There was no information as to what had set off the stampede. Initial videos posted online showed people lying lifeless on a road and others shouting and trying to help them. Soleimani’s funeral was later delayed but no new timing was given.
“Unfortunately as a result of the stampede, some of our compatriots have been injured and some have been killed during the funeral processions,” he earlier said. In delaying Soleimani’s burial, authorities cited concerns about the massive crowd that had gathered, the semi-official ISNA news agency said.
A procession in Tehran on Monday reportedly drew over 1 million people in the Iranian capital, but critics were quick to point out that the Tehran crowd was likely inflated by authorities.
Soleimani’s death has sparked calls across Iran for revenge against America for a slaying that’s drastically raised tensions across the Middle East.
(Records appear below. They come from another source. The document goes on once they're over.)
Computed values

Co3NiCu4 in Fmm2 by DFT (PBEsol) => net magnetic moment μ 0.67 μ_B/atom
crystal  symmetry  method  result
C19H19NO  Cc, no. 9  r²SCAN+rVV10  m_e* 2.90 mₑ
In3PtSr  I4mm, no. 107  r²SCAN  resistivity–mean free path product along the worst axis 17.7 ×10⁻¹⁶ Ω m²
DFT results

Calculations on orthorhombic SrMg2Ti2O7 in Imm2 (at p = 8 GPa) with HSE06 hybrid DFT yield a calculated band gap of 3.72 eV.
With DFT-LDA, we obtain for orthorhombic Hf3VCN3 in Pmmm (lattice parameters set to Hf3TiCN3 values) a calculated band gap of 0.00 eV.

The U.S. government warned ships of an unspecified threat from Iran across all the Mideast’s waterways, crucial routes for global energy supplies. Meanwhile, the U.S. Air Force launched a drill with 52 fighter jets in Utah, just days after President Donald Trump threatened to hit 52 sites in Iran.
The U.S. blames Soleimani for the killing of hundreds of American troops in Iraq and accused him of plotting new attacks just before his death Friday in a drone strike near Baghdad’s airport. Soleimani also led forces in Syria backing dictator Bashar Assad in a long war, and he also served as the point man for Iranian-back terror groups in countries like Iraq, Lebanon, and Yemen.
The U.S. Maritime Administration warned Tuesday ships across the Mideast, citing the rising threats after the U.S. killed Soleimani. “The Iranian response to this action, if any, is unknown, but there remains the possibility of Iranian action against U.S. maritime interests in the region,” it said.
Oil tankers were targeted in mine attacks last year the U.S. blamed on Iran. Tehran also seized oil tankers around the crucial Strait of Hormuz, the narrow mouth of the Persian Gulf through which 20% of the world’s crude oil travels.
The U.S. Navy’s Bahrain-based 5th Fleet said it would work with shippers in the region to minimize any possible threat.
The 5th Fleet “has and will continue to provide advice to merchant shipping as appropriate regarding recommended security precautions in light of the heightened tensions and threats in the region,” 5th Fleet spokesman Cmdr. Joshua Frey told The Associated Press.
Meanwhile, Iranian Gen. Alireza Tabgsiri, the chief of the Guard’s navy, issued his own warning.
“Our message to the enemies is to leave the region,” Tabgsiri said, according to ISNA. The Guard routinely antagonizes the U.S. Navy in the Persian Gulf.